“They scared me”: The band Sammy Hagar called the future of music
Sammy Hagar has been through more than enough generations of rock and roll to know when things are changing.
There were many times where he could have stayed with one sound for the rest of his life, but even if you put everything that he does under the rock category, it’s hard to compare some of the more laid-back stuff he did with the Waboritas to anything that he worked on in Van Halen or the hard rock side of his solo career. He had many facets of his musical soul, but he could also tell when the kind of music that he was working on wasn’t exactly the most stylish music to be making, either.
Then again, most of the rock world prides itself on making music that many people weren’t ready for.
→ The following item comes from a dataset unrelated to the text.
are those of the whole thin slab at its k-points, surface states and underside included, so they aren't the material's own. Those points omit Γ, so they can overstate even the slab's gap, and serve only to compare states. Where a molecule has no bound empty level, its LUMO is a state of its box. The dipole is the whole cell's, and is positive where its positive end is on top. Bader's charges are left out where their basins were doubtful, and on a slab with covalent bonds between like atoms, where their signs can mislead. Hirshfeld's are on another scale, and are usually several times smaller.", "in_order": [{"state": "the surface before the step", "is": "a minimum", "lengths_Å": {"Si49–Ge52": 2.46}, "stiff_vibrations_per_cm": [2042, 3799], "bonded_neighbours_Å": {"Si49": "O73 1.66, Si42 2.36, Ge41 2.40, Ge52 2.46", "Ge52": "H78 1.54, Ge44 2.44, Ge45 2.45, Si49 2.46"}, "hirshfeld_charges_e": {"Si49": 0.17, "Ge52": 0.04}, "gap_eV": {"r²SCAN+rVV10": 1.49, "HSE06-D3(BJ)": 1.89}, "band_edges_from_the_vacuum_eV": {"r²SCAN+rVV10": {"highest_filled": -4.72, "lowest_empty": -3.24}, "HSE06-D3(BJ)": {"highest_filled": -4.99, "lowest_empty": -3.1}}, "dipole_e_Å": 0.22}, {"state": "the arriving gas", "is": "a molecule of HF", "lengths_Å": {"F85–H86": 0.92}, "stiff_vibrations_per_cm": [4055], "bonded_neighbours_Å": {"F85": "H86 0.92", "H86": "F85 0.92"}, "hirshfeld_charges_e": {"F85": -0.22, "H86": 0.22}, "homo_lumo_gap_eV": {"r²SCAN+rVV10": 9.72, "HSE06-D3(BJ)": 10.73}}, {"state": "the adsorbed complex", "is": "a minimum off the path, the lowest that was found with the gas whole, which may lie at another site", "energy_eV": -0.67, "lengths_Å": {"F85–H86": 0.96, "H86–O73": 1.61, "F85–H80": 1.93}, "stiff_vibrations_per_cm": [2057, 3220, 3774], "bonded_neighbours_Å": {"O73": "H74 0.96, Si49 1.70", "H80": "O79 0.97", "F85": "H86 0.96", "H86": "F85 0.96"}, "hirshfeld_charges_e": {"O73": -0.24, "H80": 0.13, "F85": -0.2, "H86": 0.13}, "gap_eV": {"r²SCAN+rVV10": 1.49, "HSE06-D3(BJ)": 1.89}, "dipole_e_Å": 0.0}, {"state": "the path's start", "is": "a minimum", "energy_eV": -0.63, "lengths_Å": {"Si49–F85": 3.57, "Ge52–H86": 3.53, "F85–H86": 0.96, "Si49–Ge52": 2.46}}, {"state": "the saddle", "is": "a saddle", "energy_eV": 0.94, "lengths_Å": {"Si49–F85": 2.17, "Ge52–H86": 2.04, "F85–H86": 1.02, "Si49–Ge52": 3.16}, "angles_deg": {"H86–F85–Si49": 81, "Ge52–Si49–F85": 66, "F85–H86–Ge52": 168, "Si49–Ge52–H86": 45}, "imaginary_wavenumber_per_cm": 241, "stiff_vibrations_per_cm": [1966, 2259, 3772], "bonded_neighbours_Å": {"Si49": "O73 1.65, F85 2.17, Si42 2.35, Ge41 2.39", "Ge52": "H78 1.56, Ge44 2.44, Ge45 2.45", "F85": "H86 1.02, Si49 2.17", "H86": "F85 1.02"}, "hirshfeld_charges_e": {"Si49": 0.26, "Ge52": -0.01, "F85": -0.13, "H86": 0.08}, "gap_eV": {"r²SCAN+rVV10": 1.46, "HSE06-D3(BJ)": 1.87}, "dipole_e_Å": 0.18}, {"state": "the path's end", "is": "a minimum", "energy_eV": -1.52, "lengths_Å": {"Si49–F85": 1.61, "Ge52–H86": 1.53, "F85–H86": 2.43, "Si49–Ge52": 4.29}, "stiff_vibrations_per_cm": [2096, 2138, 3782], "bonded_neighbours_Å": {"Si49": "F85 1.61, O73 1.64, Si42 2.35, Ge41 2.39", "Ge52": "H86 1.53, H78 1.54, Ge44 2.43, Ge45 2.43", "F85": "Si49 1.61", "H86": "Ge52 1.53"}, "hirshfeld_charges_e": {"Si49": 0.31, "Ge52": 0.1, "F85": -0.19, "H86": -0.06}, "gap_eV": {"r²SCAN+rVV10": 1.55, "HSE06-D3(BJ)": 1.96}, "dipole_e_Å": 0.18}]}, "structures": {"about": "Positions in Å of the reacting groups and the atoms that hold them, with the vacuum along +z. The minima and saddles are r²SCAN+rVV10's.", "the path's start": "Ge41 4.22 4.10 14.01; Si42 6.97 6.83 13.85; Ge44 6.83 1.42 13.94; Ge45 9.64 4.22 13.85; Si49 6.09 5.08 15.18; Ge52 7.79 3.31 15.16; O73 5.72 5.49 16.73; H78 8.21 2.93 16.59; F85 8.40 5.49 17.86; H86 9.29 5.50 17.49", "the saddle": "Ge41 4.18 4.03 13.95; Si42 7.02 6.89 13.83; Ge44 6.85 1.43 13.96; Ge45 9.62 4.19 13.90; Si49 5.65 5.50 15.13; Ge52 7.84 3.23 15.27; O73 4.53 6.35 16.00; H78 8.55 2.52 16.47; F85 6.77 5.48 17.00; H86 7.20 4.69 16.54", "the path's end": "Ge41 4.17 4.10 13.98; Si42 6.97 6.90 13.85; Ge44 6.86 1.39 13.96; Ge45 9.67 4.21 13.87; Si49 5.51 5.65 15.20; Ge52 8.52 2.60 15.28; O73 4.46 6.63 16.01; H78 9.58 1.53 15.58; F85 6.37 4.86 16.31; H86 8.04 3.14 16.63"}, "run_times": ["search for the step's paths with the learned potential PET-MAD and D3(BJ) (86 atoms): 1,705 s on 16 vCPUs (AMD EPYC).", "starts for a second search with the learned potential PET-MAD and D3(BJ) (86 atoms): 273 s on 8 vCPUs (AMD EPYC).", "searches for saddles and their ends with a learned potential, and not DFT (86 atoms): 44 s on one shared H100.", "single points on a second search's paths with the learned potential PET-MAD and D3(BJ) (86 atoms): 37 s on 4 vCPUs (AMD EPYC).", "search for the lowest product with the learned potential PET-MAD and D3(BJ) (86 atoms): 186 s on 16 vCPUs (Intel Xeon).", "first guesses at the step's saddles with the learned potential PET-MAD and D3(BJ) (86 atoms): 211 s on 16 vCPUs (Intel Xeon).", "relaxations with a learned potential, and not DFT (86 atoms): 28 s on one shared H100.", "checks of the proposed structures with the learned potential PET-MAD and D3(BJ) (86 atoms): 16 s on 8 vCPUs (Intel Xeon).", "single points of a molecule or a capped cluster in HSE06-D3(BJ), ωB97M-V, r²SCAN+rVV10, in a triple-zeta basis, in PySCF, 4 runs (24 to 26 atoms): 262 to 390 s each on 16 vCPUs (AMD EPYC, Intel Xeon).", "single points of a molecule or a capped cluster in HSE06-D3(BJ), ωB97M-V, r²SCAN+rVV10, in a triple-zeta basis, in PySCF (2 atoms): 10 s on 8 vCPUs (AMD EPYC)."]}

The Beatles never asked whether the US was ready to hear some of the best bands of the British invasion, and even when the Fab Four started to fracture, that didn’t mean that Led Zeppelin or David Bowie were following the proven formula for making money whenever they got up to the microphone.
But even for a genre that goes outside the usual rulebook, ‘The Red Rocker’ seemed pretty content making commercial rock and roll when he started. Montrose sounded hungry right out of the gate on that first album, and even when Hagar heard that the band was folding, he was going to do everything he could to leave his old band in the dust. In his record collection, though, not everything relied on big guitars and singers that were belting to the rafters every time they played.
He was a lot more mellow than a lot of people realised at the time, and even when he joined Van Halen, the band weren’t doing songs as soft as ‘Love Walks In’ until he joined. At the end of the day, he was an average hippy who loved Jeff Beck just as much as he loved Donovan, but anyone who wanted to preach the word of free love was going to be sent packing the minute that 1977 started.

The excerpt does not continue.